• [What needs to be done]
A single stretch of the material below is to be transcribed exactly, starting at the line with "ErZrBi intermetallic [P4/nmm, No." and ending after the line with "Within HSE06+D3(BJ), C8H18N2S4".

• [Information provided]
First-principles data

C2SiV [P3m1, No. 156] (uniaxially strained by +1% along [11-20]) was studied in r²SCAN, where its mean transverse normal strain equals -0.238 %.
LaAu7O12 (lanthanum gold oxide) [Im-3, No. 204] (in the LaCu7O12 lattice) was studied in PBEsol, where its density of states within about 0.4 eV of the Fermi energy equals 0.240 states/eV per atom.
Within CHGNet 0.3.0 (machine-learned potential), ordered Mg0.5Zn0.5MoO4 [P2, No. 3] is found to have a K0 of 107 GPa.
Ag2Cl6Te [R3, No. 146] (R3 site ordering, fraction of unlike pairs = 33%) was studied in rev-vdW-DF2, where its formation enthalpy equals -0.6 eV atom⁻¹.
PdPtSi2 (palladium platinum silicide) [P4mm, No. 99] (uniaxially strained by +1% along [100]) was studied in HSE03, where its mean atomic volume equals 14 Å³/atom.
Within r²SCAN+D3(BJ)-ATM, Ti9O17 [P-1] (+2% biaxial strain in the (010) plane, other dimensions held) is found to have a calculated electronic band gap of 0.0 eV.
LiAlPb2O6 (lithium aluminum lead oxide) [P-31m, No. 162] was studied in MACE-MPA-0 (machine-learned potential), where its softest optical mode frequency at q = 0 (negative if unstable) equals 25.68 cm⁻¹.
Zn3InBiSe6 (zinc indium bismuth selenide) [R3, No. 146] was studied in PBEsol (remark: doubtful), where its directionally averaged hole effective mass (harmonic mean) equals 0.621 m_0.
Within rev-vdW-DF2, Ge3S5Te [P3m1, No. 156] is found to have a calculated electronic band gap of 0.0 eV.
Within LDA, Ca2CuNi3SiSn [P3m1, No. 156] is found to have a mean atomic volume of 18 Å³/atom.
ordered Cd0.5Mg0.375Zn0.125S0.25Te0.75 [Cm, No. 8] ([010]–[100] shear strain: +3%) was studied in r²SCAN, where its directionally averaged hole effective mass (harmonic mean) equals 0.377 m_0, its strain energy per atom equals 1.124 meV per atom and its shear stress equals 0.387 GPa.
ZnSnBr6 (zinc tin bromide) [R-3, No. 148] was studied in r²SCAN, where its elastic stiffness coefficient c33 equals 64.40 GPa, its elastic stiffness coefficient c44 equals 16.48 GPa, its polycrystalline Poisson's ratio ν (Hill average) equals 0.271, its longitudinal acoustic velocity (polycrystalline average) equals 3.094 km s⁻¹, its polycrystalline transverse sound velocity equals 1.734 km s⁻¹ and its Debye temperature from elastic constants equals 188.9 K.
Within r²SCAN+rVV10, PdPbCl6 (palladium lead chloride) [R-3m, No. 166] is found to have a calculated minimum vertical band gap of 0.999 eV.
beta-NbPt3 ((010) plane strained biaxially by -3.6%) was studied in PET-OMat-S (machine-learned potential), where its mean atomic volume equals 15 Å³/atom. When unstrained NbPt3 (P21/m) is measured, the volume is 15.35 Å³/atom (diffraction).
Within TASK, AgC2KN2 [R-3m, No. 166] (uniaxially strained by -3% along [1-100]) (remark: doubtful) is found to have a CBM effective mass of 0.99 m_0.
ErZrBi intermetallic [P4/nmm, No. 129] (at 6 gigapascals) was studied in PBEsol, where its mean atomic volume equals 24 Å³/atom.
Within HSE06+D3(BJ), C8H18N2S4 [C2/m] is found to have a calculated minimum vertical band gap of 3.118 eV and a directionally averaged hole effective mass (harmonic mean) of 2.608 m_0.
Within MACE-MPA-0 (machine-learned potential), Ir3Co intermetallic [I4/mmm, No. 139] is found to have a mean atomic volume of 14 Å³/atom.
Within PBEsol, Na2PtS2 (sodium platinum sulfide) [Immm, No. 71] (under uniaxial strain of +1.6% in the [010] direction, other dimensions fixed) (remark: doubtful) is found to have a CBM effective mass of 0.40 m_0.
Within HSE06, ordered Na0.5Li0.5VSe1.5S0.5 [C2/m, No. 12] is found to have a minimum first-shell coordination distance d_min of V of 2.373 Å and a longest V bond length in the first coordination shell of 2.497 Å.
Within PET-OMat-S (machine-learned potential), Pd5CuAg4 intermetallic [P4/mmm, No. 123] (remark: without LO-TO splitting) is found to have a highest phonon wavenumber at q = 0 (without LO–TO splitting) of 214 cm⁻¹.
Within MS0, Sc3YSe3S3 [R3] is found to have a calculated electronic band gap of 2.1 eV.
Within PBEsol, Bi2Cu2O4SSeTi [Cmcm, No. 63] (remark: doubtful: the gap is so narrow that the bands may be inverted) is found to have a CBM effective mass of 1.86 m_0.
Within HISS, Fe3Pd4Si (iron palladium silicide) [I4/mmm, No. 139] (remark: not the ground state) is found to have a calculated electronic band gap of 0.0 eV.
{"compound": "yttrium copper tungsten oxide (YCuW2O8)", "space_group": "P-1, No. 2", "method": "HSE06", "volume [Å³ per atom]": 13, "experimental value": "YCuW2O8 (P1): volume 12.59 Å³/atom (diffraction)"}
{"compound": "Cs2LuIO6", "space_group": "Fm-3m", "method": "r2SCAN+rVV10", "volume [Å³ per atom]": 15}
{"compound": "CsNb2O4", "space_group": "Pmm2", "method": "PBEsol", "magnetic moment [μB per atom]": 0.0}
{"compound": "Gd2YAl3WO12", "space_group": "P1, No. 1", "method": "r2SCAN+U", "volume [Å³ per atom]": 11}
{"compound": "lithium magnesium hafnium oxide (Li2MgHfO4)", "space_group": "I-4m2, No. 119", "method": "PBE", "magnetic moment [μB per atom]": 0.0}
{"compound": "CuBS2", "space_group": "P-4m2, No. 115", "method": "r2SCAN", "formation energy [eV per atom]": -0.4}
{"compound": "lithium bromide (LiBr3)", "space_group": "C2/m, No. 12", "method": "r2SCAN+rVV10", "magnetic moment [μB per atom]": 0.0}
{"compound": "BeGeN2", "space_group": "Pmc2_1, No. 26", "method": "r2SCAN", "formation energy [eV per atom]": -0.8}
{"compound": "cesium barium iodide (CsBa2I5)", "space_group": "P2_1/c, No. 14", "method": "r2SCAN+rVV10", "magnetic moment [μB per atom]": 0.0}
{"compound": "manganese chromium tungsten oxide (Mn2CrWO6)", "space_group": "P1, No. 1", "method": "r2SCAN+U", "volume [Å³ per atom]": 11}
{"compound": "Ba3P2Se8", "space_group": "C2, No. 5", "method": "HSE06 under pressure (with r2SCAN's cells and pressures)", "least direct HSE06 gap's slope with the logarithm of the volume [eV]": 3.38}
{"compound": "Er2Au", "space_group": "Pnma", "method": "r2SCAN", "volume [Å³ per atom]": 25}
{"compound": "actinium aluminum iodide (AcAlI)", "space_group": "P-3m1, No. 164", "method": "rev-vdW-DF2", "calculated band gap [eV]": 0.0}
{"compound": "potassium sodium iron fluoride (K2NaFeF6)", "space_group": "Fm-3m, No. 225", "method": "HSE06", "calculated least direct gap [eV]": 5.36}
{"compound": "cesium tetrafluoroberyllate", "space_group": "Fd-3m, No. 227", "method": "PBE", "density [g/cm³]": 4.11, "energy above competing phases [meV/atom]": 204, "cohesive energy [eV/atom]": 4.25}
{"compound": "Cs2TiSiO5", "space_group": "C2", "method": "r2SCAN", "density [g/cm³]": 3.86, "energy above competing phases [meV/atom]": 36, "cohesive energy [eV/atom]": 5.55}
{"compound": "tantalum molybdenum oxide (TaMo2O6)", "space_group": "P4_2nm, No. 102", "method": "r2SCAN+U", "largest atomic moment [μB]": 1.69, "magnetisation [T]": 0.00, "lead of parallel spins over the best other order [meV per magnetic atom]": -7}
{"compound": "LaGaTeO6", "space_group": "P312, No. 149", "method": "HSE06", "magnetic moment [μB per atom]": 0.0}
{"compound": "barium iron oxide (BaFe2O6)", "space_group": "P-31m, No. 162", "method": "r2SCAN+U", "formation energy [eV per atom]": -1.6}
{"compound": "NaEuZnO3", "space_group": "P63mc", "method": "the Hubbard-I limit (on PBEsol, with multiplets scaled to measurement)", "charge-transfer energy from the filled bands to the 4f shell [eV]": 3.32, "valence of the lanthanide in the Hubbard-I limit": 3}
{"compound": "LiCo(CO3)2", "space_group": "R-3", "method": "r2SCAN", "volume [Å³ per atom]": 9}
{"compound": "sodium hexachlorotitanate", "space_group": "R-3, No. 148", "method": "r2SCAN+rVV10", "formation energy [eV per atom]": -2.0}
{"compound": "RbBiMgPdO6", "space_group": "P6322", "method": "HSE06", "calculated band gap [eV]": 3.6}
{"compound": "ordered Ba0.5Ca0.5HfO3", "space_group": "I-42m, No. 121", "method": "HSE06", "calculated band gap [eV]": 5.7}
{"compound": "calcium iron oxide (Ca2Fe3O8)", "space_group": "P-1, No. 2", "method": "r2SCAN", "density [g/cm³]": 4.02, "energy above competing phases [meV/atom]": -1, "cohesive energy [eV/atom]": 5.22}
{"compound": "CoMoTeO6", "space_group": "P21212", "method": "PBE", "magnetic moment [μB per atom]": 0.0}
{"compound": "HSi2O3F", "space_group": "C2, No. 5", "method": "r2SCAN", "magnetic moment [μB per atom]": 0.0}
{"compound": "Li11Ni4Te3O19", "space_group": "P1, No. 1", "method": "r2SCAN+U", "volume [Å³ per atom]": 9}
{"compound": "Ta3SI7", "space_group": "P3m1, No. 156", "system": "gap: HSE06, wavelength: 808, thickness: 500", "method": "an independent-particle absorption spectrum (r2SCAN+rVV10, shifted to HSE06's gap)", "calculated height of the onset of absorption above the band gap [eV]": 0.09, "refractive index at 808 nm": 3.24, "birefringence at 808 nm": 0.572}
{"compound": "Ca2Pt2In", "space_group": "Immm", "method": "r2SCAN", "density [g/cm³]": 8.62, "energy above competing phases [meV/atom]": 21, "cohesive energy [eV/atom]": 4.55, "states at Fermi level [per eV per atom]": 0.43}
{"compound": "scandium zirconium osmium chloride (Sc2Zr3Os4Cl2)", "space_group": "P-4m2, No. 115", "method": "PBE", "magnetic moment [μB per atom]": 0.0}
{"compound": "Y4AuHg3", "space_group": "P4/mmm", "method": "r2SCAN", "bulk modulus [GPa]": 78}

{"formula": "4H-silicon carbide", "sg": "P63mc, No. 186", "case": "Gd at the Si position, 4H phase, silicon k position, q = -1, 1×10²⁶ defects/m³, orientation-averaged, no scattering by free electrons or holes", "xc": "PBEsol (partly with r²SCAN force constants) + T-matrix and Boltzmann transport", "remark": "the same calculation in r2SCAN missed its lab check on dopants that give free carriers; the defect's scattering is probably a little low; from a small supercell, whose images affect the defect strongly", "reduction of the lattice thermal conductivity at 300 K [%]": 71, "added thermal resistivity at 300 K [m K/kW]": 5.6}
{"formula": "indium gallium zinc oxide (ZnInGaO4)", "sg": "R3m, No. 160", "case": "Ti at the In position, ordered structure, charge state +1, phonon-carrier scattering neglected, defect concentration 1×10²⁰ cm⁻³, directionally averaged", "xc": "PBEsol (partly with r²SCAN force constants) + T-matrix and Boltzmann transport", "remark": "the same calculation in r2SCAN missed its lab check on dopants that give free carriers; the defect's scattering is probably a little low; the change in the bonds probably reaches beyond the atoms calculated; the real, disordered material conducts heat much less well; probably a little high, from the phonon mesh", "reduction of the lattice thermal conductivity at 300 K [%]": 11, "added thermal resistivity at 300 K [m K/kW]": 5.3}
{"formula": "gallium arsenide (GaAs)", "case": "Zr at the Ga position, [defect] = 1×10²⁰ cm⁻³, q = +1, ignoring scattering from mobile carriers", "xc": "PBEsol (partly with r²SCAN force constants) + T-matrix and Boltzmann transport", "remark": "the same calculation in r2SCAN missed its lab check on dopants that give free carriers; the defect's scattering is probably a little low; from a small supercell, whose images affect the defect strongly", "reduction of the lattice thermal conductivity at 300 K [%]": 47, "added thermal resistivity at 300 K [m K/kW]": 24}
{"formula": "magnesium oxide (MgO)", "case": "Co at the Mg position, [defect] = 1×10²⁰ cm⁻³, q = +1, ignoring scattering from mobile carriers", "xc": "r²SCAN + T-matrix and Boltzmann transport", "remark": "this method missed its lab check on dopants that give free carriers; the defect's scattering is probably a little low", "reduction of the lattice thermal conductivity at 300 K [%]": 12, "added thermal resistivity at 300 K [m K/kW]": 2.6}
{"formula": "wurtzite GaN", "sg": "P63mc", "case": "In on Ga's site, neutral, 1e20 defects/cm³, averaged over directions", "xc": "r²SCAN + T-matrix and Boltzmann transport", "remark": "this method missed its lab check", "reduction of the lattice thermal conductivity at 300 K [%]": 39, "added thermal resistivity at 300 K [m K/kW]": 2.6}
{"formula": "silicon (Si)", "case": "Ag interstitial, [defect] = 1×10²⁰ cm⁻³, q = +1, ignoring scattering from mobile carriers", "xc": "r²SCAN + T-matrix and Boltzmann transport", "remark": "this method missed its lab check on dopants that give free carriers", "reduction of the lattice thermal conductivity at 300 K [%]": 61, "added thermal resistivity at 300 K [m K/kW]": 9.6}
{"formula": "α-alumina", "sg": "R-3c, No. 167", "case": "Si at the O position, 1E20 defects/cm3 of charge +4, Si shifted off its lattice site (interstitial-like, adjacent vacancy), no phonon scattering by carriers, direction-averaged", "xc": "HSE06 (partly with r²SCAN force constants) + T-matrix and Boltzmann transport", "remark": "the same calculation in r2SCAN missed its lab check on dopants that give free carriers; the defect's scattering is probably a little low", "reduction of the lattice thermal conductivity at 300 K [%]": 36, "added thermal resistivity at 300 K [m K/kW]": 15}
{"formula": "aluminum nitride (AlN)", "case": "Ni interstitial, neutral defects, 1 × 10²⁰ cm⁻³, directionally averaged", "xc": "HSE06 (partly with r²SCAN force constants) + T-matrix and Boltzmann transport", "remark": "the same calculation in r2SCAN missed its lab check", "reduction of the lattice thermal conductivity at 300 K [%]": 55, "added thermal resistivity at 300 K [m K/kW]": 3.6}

• [Output of the task]
ErZrBi intermetallic [P4/nmm, No. 129] (at 6 gigapascals) was studied in PBEsol, where its mean atomic volume equals 24 Å³/atom.
Within HSE06+D3(BJ), C8H18N2S4 [C2/m] is found to have a calculated minimum vertical band gap of 3.118 eV and a directionally averaged hole effective mass (harmonic mean) of 2.608 m_0.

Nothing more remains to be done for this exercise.